Altcoin
Ethereum, Bitcoin users rush to Solana [SOL] as they seek…
As users flee Bitcoin and Ethereum networks due to high transaction fees, they find a home at Solana.
- High transaction fees on Ethereum and Bitcoin have led to increased network activity on Solana.
- While network activity sees growth, other ecosystem metrics experience a decline.
Solana saw an influx of new users as high transaction fees on Ethereum [ETH] and Bitcoin[BTC] drove new demand to the Layer 1 (L1) network, data from The Block showed.
Read Solana’s [SOL] Price Prediction 2023-24
On the Ethereum network, the meme coin craze led by the unprecedented rally in the price, trading volume, and market capitalization of frog-themed Pepe (PEPE) situated a spike in transaction fees on the chain.

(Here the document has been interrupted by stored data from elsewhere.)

1. Mn3Sn2 in R-3m: MACE-MPA-0 (machine-learned potential) (remark: not the ground state) frequency of the lowest Γ-point optical mode (negative values denote imaginary frequencies) 65.57 cm-1
2. Pd4Te in P-421c, #114: MACE-MPA-0 (machine-learned potential) frequency of the lowest Γ-point optical mode (negative values denote imaginary frequencies) 32.83 cm-1
3. Y5PdAl4 in P4/mmm, #123: PET-MAD-S 1.6 (machine-learned potential) frequency of the lowest Γ-point optical mode (negative values denote imaginary frequencies) 52.09 cm-1
4. Ir2Zn2B in P4/mbm, #127: PET-OMat-S (machine-learned potential) frequency of the lowest Γ-point optical mode (negative values denote imaginary frequencies) 50.41 cm-1
5. Hf6CuZn5 in Immm: GGA-PBEsol frequency of the lowest Γ-point optical mode (negative values denote imaginary frequencies) 36.02 cm-1
6. Co2Cu5 in I4/mmm: MACE-MPA-0 (machine-learned potential) frequency of the lowest Γ-point optical mode (negative values denote imaginary frequencies) 75.68 cm-1
7. SrIrCoB2 in I-4m2, #119: PET-OMat-S (machine-learned potential) frequency of the lowest Γ-point optical mode (negative values denote imaginary frequencies) 94.65 cm-1
8. BiSO3F in P21/m, #11: GGA-PBEsol frequency of the lowest Γ-point optical mode (negative values denote imaginary frequencies) 32.46 cm-1
9. CdZn4Se3Te2 in Imm2, #44: GGA-PBEsol frequency of the lowest Γ-point optical mode (negative values denote imaginary frequencies) 35.92 cm-1
10. In5PAsSb3 in Imm2, #44: GGA-PBEsol frequency of the lowest Γ-point optical mode (negative values denote imaginary frequencies) 32.63 cm-1
11. Hf4NiGe in I422: GGA-PBEsol frequency of the lowest Γ-point optical mode (negative values denote imaginary frequencies) 49.58 cm-1
12. Rb2LiRhH6 in P-3m1, #164: DFT-LDA frequency of the lowest Γ-point optical mode (negative values denote imaginary frequencies) 61.78 cm-1
13. CoNi3Cu2 in P3m1, #156: PET-OMat-S (machine-learned potential) frequency of the lowest Γ-point optical mode (negative values denote imaginary frequencies) 67.89 cm-1
14. BaSrMgPd in R3m, #160: MACE-MPA-0 (machine-learned potential) frequency of the lowest Γ-point optical mode (negative values denote imaginary frequencies) 57.42 cm-1
15. CaIrCoSi2 in I-4m2, #119: PET-OMat-S (machine-learned potential) frequency of the lowest Γ-point optical mode (negative values denote imaginary frequencies) 171.8 cm-1
16. In2Ga3AsSb4 in Imm2: GGA-PBEsol frequency of the lowest Γ-point optical mode (negative values denote imaginary frequencies) 35.29 cm-1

According to data from Messari, average transaction fees rallied to a high of $27.61 on 9 May, its highest level since May 2022.

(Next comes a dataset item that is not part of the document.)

Computed values

| formula | space group | system | functional | result |
|---|---|---|---|---|
| AuLuGe | P6_3mc, hexagonal | uniaxial strain ∥ [0001]: -0.5% | DFT (PBE) | energy relative to the unstrained cell 0.203 meV/atom; uniaxial stress, positive in tension -0.561 GPa |
| ordered InSe0.75S0.25 | - | nanosheet, +1.6% equibiaxial in-plane strain | PET-OMat-S+D3(BJ) (machine-learned potential) | energy relative to the unstrained cell 3.660 meV/atom; mean in-plane stress, positive in tension 1.025 N/m |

As for the Bitcoin network, the introduction of Ordinals and BRC-20 tokens led to a significant increase in network activity and fees on the chain.

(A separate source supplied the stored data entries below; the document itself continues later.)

Computed values

Co5Zr4Sc [No. 123], (101) slab, 9.2 Å thick film; PBEsol; surface energy 2.28 J/m²
Ga5AlCu4Sc2 [No. 65]; r2SCAN; mean distance from Ga to its 8 nearest neighbours 2.537 Å
hexagonal ditantalum nitride [No. 162], (11-20) slab, 5.3 Å thick film; N12 (remark: doubtful: it includes the strain energy of another functional's geometry); surface energy 3.44 J/m²
Cu2SiS3 [No. 36], Sn substituting for Cu, 1 out of 12; LDA; calculated gap between filled and empty levels 0.000 eV
CoNbTe2 [No. 156], 2D slab, 1-layer slab; rVV10 (remark: doubtful); electron affinity 4.58 eV
Si7C [No. 6]; r2SCAN+SOC; density of states within about 0.4 eV of the Fermi level 0.071 states/eV per atom
Mo5Ta4 [No. 69]; r2SCAN; density of states within about 0.4 eV of the Fermi level 0.605 states/eV per atom
gamma′-trinickel aluminide, Nb substituting for Al, 1 out of 8; r2SCAN+rVV10 (remark: doubtful); net spin moment of the cell 5.266 μB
Crystal  Symmetry  System  Theory  Result
TaW2  Fmmm  -  GGA-PBE  DOS within ~0.4 eV of E_F 0.496 states/eV per atom
ordered Hf0.5Zr0.5H2  C2/m, No. 12  (010) face, 7.0 Å film  GGA-PBEsol  DOS within ~0.2 eV of E_F 0.364 states/eV per atom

Data from Messari further showed that the average transaction fees on the chain went as high as $30 on 8 May, its highest since April 2021.
SOL emerges as the winner
Intending to find blockchain networks that offer lower transaction fees, users have been moving away from Ethereum and Bitcoin.
Solana emerged as a top contender in this quest, garnering increased attention and leading to a rise in the number of active addresses on its network.
Data from The Block revealed a 113% increment in the count of daily active addresses on the chain.Assessed on a month-over-month (MoM) basis, Solana recorded a total of 7.72 million active addresses in April. Interestingly, with about two weeks left to go in May, the chain has already seen 7 million active addresses.
Additionally, data from The Block showed that new address count on the chain has grown significantly since the end of April.
New users flock in
In May, Solana witnessed the creation of 4.19 million new addresses, surpassing the count of 3.76 million new addresses that joined the network in April.
This surge in new address creation on the L1 network highlights the growing adoption of the platform amid high transaction fees on the Ethereum and Bitcoin networks.
However, while Solana’s network activity has experienced growth since the end of April, data from Artemis revealed a decline in other ecosystem metrics.
For example, according to the on-chain data, the network’s total value locked (TVL) was on a downtrend since 19 April. At $269.78 million at press time, it has since fallen by 8%.
Realistic or not, here’s SOL’s market cap in BTC terms
Likewise, the decentralized exchanges (DEXes) housed within the L1 network suffered a drop in transaction volume since the month started. Per data from Artemis, DEX volume on Solana has plummeted by 66% since the beginning of May.
Regarding the chain’s native coin SOL, trading at $20.73 at press time, its value declined by double digits (17%) in the last month.